Mark Krikorian beat me to it, posting about the episode of Uncommon Knowledge on immigration that he and I taped this afternoon, joining Tamar Jacoby of the Manhattan Institute.
I second Mark’s comments about Tamar, who is simply one of the most delightful and articulate people I’ve ever met, and add a word or two about Mark himself, whom I was meeting for the first time, and who turned out to be supremely articulate (and to have a marvelous voice–a ringing baritone–which is the kind of thing that helps in television). In short, a TV host’s dream: Both sides represented by guests who are more than civil in their demeanor and more than pointed in their arguments. I’ll let everyone know when the show will air.
In the meantime, the big news is the anti-immigration piece by Samuel Huntington in the current issue of Foreign Policy (and my thanks to Derb for linking to the article last week as I was prepping for today’s shoot). To quote a just a few sentences:
Continuation of this large immigration…could divide the United States into a country of two languages and two cultures….such as Canada and Belgium….The transformation of the United States into a country like these would not necessarily be the end of the world; it would, however be the end of the America we have known for more than three centuries. Americans should not let that change happen unless that are convinced that this new nation would be a better one.

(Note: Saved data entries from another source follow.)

Calculations on an extra In atom in amorphous Al2O3 (charge 0, mean over cells' lowest sites) with HSE06 on r²SCAN geometries (remark: not checked against measurements; a learned potential made the glass) yield an insertion energy relative to an isolated In atom of 0.79 eV.
Calculations on a Pt$_\text{Si}$ center in CoSi$_2$ (Fm-3m, No. 225) with RPBE on r²SCAN geometries (remark: not checked against measurements) yield an E$_{sol}$(Pt), μ_Pt = E$_{bulk}$(Pt), μ_Si = E$_{bulk}$(Si) of 0.85 eV.
Calculations on one HF molecule in amorphous Si$_{28}$B$_6$P$_4$O$_{75}$ (BPSG, 3 B : 2 P : 14 Si) (at one cell's lowest site, centred 2.1 Å from the nearest atom of the undisturbed glass, closest contact H to O 1.39 Å) with r²SCAN on r²SCAN+rVV10 geometries (remark: not checked against measurements; the glass is a bond-switching model; for the intact gas, which may also react with the glass) yield a dissolution energy (referenced to the free gas, negative if favorable) of -0.55 eV.
With r²SCAN+rVV10 on rescaled r²SCAN geometries, we obtain for an O$_\text{i}$ center in IrSi (Pnma, No. 62) (most stable site, O taken from H2O with release of H2) (remark: not checked against measurements) a solution energy without ZPE correction of 2.53 eV and an energy of solution corrected for zero-point vibrations using r2SCAN frequencies of 2.32 eV.
With DFT (r2SCAN), we obtain for interstitial S in TiAl (P4/mmm) (most stable site, S next to 4 Ti and 2 Al, S taken from S2 gas) (remark: not checked against measurements; run without spin, though r2SCAN would give the crystal moments) a solution energy without ZPE correction of -0.18 eV and an E$_{sol}$ (with ZPE) of -0.13 eV.
With DFT (r2SCAN), we obtain for an extra molybdenum atom in a borosilicate glass with four B to 15 Si atoms (charge +2, Fermi level at mid-gap, mean over cells' lowest sites) (remark: not checked against measurements; the glass is a bond-switching model) a solution energy referenced to bulk Mo of 5.57 eV and an insertion energy relative to an isolated Mo atom of -0.04 eV.
Calculations on one triplet O2 molecule in PSG with a 1:8 P:Si atomic ratio (modeled as Si$_{32}$P$_4$O$_{74}$) (at one cell's lowest site, centred 2.73 Å from the nearest atom of the undisturbed glass, closest contact O to O 2.78 Å) with rev-vdW-DF2 on r²SCAN+rVV10 geometries (remark: not checked against measurements; the glass is a bond-switching model; the search can miss sites where the gas takes an electron or reacts) yield a dissolution energy (referenced to the free gas, negative if favorable) of -0.17 eV.
With PBEsol on r²SCAN geometries, we obtain for a W$_\text{Ta}$ center in TaSi$_2$ (P6$_2$22, No. 180) (remark: not checked against measurements) an E$_{sol}$(W), μ_W = E$_{bulk}$(W), μ_Ta = E$_{bulk}$(Ta) of 0.65 eV.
Computed values

crystal & symmetry & system & method & result \\
\hline
CaZn(NH$_{2}$)$_{2}$F$_{2}$ & Cmcm & - & HSE06 hybrid DFT & average volume per atom 10.5 Å3/atom \\
tungsten dinitride (WN$_{2}$) & P6$_{3}$/mmc & (0001) face & r2SCAN meta-GGA & workfunction 6.74 eV \\
Zn20Al19As18P3S20 & Cm & - & r2SCANh & average volume per atom 21.1 Å3/atom \\
ScW$_{2}$B$_{3}$ & Cmcm & - & r2SCAN meta-GGA & crystal density 11.40 g/cm³; E$_{coh}$ per atom 6.95 eV atom⁻¹; Fermi-level density of states 0.188 per eV per atom \\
First-principles data

Co2AlGa2 [P-3m1] by DFT-LDA -> E_form -0.41 eV/atom
ScCu5 [F-43m] by PET-MAD-S 1.6 (machine-learned potential) -> E_form -0.18 eV/atom
SrCaMgPAs [Cmc21] by PBEsol+D3(BJ) (remark: doubtful: it includes the strain energy of another functional's geometry) -> E_form -1.16 eV/atom
K6AsBi [P-6m2] by DFT-LDA (remark: doubtful: it includes the strain energy of another functional's geometry) -> E_form -0.38 eV/atom
FeNiHf2O6 [R3] by r2SCAN meta-GGA (remark: doubtful: two programs disagree under PBEsol) -> E_form -2.71 eV/atom
LiVPb2O6 [R3] by MS-B86bl (remark: doubtful: it includes the strain energy of another functional's geometry) -> E_form -1.45 eV/atom
Cd4MgS4Te [Imm2] by PET-OMAD-S (machine-learned potential) -> E_form -0.72 eV/atom
BaAg2Sn3 [P6/mmm] by HSE06 hybrid DFT -> E_form -0.31 eV/atom
C8H7SbO2 [P2_1] by HSE06+D3(BJ) (remark: doubtful: it includes the strain energy of another functional's geometry) -> E_form -0.04 eV/atom
Au5Zn4Sn [P4/mmm] by HSE06 hybrid DFT (remark: doubtful: it includes the strain energy of another functional's geometry) -> E_form -0.18 eV/atom
Ge3Si2C [P3m1] by HSE06 hybrid DFT (remark: doubtful: it includes the strain energy of another functional's geometry) -> E_form 0.42 eV/atom
Sc4ZrTaCo6 [I4/mmm] by HSE06 hybrid DFT -> E_form -0.48 eV/atom
WNi2 [I4/mmm] by DFT-LDA -> E_form -0.06 eV/atom
Ag2SnGeSi2P6 [P1], P1 ordering, 57% unlike pairs by PET-MAD-S 1.6 (machine-learned potential) -> E_form -0.07 eV/atom
GeSi7 [R-3m] by vdW-DF2 (remark: doubtful: it includes the strain energy of another functional's geometry) -> E_form 0.04 eV/atom
Fe2AgIn3 [P4/mmm] by HSE06 hybrid DFT (remark: doubtful: it relaxed to a cell whose proportions differ from the given one's by over 8%) -> E_form 0.17 eV/atom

Who is Samuel Huntington? Samuel Huntington is an esteemed, not to say revered, professor of political science at Harvard. Which means, of course, is that those, such as Tamar, who wish to argue in favor of very high rates of Hispanic immigration can no longer dismiss their opponents as members of the crackpot right. (As Tamar herself realizes: She has already written a letter attacking Huntington to Foreign Policy, and she will be writing a review for the Washington Post of the new Huntington book from which the Foreign Policy essay was drawn.)
The immigration debate just got a whole lot more interesting.